▸ WHAT YOU ARE ASKED TO DO
Only a number is expected: how many lines in these records mention the word "volume"?

▸ PROVIDED ENTRIES
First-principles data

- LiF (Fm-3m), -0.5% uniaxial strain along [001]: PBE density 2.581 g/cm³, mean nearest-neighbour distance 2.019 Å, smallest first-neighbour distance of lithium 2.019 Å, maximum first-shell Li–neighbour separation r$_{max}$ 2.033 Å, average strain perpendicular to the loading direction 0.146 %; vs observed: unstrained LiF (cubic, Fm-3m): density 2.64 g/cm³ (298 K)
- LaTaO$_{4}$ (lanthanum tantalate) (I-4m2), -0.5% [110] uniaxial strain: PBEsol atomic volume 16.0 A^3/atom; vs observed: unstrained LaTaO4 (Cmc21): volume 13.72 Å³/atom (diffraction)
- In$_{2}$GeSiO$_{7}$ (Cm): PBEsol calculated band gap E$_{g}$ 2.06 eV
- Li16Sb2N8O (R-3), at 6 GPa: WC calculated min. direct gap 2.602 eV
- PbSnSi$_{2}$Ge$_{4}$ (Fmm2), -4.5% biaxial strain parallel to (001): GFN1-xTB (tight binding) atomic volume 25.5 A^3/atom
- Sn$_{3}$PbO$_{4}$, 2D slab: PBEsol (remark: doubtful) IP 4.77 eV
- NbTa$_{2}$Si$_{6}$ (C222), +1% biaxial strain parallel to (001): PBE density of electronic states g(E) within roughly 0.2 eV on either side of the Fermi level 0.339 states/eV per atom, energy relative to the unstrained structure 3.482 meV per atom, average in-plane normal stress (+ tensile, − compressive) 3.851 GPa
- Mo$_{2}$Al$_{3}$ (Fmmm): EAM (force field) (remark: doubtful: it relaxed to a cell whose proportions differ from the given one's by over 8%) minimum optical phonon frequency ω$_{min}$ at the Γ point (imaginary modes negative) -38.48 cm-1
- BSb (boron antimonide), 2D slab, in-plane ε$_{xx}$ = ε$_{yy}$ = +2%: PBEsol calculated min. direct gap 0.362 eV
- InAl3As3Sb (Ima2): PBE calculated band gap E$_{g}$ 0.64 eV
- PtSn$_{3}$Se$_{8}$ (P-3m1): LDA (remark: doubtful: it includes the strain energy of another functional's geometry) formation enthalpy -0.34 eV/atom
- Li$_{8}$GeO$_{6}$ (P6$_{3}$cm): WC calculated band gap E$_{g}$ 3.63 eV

==

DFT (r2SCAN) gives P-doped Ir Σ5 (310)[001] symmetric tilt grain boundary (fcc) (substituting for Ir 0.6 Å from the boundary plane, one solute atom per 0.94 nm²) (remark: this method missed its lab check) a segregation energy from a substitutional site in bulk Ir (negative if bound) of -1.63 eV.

▸ WRITTEN REPLY
2